Re: questions to weil pairing

Hello,

Kristian Gjøsteen wrote:
> Andreas Meinenhof <a.meinenhof77_nospam@gmx.de> wrote:
>
>>So let e: G_1 x G_1 -> G_2 be an admissible bilinear pairing. Let G_1
>>and G_2 be 2 groups of prime order q. Let Q be a generator of G_1.
>>First, 2 basic questions:
>>(i) Is the pairing symmetric? So is the following correct, P \in G_1:
>>e(P,Q)=e(Q,P)?
>
>
> Yes, the pairing is symmetric.
Is it hard to prove that?

>>(ii) Let a,b,c \in Z_q and Q_a =aQ, Q_b =bQ then we have:
>>e(P,Q_a)^c * e(P,Q_b)^c
>>=e(P,Q)^{ac} * e(P,Q)^{bc}
>>=e(P,Q)^{ac+bc}
>>=e(P,Q)^{c(a+b)}
>>=e(P,(a+b)Q)^{c}
>>=e(P,Q_a*Q_b)^{c}
>>I suppose this is correct. Is my suggestion correct?

____________________

* **Directions**: Which sentences in the forum post on the Weil pairing end with a question mark? List all of them in order, leaving out the quote marks (>) and item labels such as (i).

____________________

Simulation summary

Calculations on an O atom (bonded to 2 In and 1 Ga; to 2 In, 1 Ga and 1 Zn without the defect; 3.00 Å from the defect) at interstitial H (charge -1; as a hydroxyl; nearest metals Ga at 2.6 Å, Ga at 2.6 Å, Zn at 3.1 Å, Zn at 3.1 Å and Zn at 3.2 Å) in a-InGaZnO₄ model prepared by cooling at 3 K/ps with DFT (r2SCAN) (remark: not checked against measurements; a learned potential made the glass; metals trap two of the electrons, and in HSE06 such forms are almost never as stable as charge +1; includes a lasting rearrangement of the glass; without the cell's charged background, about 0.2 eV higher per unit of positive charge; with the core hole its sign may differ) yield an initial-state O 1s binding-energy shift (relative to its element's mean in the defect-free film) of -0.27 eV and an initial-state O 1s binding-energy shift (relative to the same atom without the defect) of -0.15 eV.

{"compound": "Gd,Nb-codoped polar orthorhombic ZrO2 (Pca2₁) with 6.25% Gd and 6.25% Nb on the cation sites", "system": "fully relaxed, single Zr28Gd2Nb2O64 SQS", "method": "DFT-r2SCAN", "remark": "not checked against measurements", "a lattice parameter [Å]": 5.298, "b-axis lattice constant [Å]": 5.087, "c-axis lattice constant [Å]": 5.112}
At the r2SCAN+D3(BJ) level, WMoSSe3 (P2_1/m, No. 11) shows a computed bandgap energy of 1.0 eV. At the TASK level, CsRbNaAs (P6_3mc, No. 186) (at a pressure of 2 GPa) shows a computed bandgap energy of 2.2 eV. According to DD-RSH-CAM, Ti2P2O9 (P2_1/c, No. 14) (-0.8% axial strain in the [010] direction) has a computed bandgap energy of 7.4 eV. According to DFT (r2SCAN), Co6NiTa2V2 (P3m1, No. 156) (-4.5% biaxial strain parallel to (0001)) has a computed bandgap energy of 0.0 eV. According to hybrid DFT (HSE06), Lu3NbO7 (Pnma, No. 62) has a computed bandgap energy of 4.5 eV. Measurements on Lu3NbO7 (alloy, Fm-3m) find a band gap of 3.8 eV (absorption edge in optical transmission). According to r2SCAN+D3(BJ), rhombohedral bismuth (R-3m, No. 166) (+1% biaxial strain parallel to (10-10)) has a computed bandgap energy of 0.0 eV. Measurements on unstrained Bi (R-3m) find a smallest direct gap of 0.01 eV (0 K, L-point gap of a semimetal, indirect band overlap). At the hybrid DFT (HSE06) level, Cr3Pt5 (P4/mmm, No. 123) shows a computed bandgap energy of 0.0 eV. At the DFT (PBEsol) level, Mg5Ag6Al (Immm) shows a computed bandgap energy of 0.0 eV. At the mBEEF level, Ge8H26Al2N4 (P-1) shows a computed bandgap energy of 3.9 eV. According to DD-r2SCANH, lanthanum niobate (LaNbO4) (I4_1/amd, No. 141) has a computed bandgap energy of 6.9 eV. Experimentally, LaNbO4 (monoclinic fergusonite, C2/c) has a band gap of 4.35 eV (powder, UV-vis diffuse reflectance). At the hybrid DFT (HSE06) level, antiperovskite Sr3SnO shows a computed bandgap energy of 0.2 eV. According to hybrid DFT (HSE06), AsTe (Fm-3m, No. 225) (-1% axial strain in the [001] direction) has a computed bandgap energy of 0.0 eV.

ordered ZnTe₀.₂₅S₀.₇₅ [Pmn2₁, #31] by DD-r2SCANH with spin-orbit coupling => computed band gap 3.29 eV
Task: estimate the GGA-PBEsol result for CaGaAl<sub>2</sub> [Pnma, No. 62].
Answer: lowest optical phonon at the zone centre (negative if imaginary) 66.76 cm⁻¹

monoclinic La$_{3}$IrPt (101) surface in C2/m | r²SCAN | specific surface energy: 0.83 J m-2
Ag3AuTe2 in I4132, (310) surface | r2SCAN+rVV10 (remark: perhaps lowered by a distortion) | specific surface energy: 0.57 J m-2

____________________

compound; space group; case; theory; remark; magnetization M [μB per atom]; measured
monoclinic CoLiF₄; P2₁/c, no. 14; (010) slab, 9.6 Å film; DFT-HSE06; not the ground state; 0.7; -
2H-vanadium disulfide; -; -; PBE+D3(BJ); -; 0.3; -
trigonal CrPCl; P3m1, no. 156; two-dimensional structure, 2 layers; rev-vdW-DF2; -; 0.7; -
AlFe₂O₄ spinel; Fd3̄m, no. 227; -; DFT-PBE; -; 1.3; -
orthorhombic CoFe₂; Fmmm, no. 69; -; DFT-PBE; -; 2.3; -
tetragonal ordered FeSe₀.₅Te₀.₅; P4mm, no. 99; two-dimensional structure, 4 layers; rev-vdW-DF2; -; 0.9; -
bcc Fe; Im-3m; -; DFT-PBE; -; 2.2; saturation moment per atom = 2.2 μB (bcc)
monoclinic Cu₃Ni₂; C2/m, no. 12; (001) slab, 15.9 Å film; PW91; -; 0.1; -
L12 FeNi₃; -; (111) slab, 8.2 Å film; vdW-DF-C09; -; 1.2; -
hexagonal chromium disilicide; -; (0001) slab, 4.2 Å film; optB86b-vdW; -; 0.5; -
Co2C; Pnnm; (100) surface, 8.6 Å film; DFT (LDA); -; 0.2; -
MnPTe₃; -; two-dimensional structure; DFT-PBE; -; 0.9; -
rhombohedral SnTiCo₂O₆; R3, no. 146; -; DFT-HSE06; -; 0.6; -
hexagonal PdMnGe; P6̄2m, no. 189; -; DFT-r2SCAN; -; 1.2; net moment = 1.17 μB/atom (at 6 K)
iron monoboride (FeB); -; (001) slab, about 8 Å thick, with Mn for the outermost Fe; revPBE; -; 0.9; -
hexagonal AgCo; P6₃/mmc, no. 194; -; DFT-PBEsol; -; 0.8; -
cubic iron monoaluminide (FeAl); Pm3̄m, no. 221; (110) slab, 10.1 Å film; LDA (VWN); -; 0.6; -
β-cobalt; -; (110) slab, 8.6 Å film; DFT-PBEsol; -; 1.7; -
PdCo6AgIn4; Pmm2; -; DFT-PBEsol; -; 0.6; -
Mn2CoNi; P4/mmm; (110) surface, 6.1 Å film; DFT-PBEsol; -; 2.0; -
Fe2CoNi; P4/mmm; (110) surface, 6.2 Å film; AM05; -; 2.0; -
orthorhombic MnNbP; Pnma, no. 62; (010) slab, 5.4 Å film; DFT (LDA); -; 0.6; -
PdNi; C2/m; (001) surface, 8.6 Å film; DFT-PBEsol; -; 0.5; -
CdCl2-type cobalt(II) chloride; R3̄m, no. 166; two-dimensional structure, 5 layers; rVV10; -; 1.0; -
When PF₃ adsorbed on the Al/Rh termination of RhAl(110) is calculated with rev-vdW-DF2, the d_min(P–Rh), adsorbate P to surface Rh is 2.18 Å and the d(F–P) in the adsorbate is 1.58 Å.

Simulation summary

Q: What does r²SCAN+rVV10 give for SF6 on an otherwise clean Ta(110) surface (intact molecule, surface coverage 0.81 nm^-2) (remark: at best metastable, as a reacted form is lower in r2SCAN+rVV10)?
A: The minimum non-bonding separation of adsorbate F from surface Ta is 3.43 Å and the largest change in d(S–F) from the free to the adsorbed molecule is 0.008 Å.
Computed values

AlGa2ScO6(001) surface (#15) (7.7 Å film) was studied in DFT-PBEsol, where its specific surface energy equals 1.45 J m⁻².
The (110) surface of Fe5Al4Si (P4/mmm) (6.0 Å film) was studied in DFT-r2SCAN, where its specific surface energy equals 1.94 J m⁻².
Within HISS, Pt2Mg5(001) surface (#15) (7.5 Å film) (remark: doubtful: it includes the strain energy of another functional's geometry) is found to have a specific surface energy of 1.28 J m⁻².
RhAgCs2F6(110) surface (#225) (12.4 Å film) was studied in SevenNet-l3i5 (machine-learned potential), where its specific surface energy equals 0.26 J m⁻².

____________________

* **Solution for this exercise**:
- Is the pairing symmetric?
- So is the following correct, P \in G_1: e(P,Q)=e(Q,P)?
- Is it hard to prove that?
- Is my suggestion correct?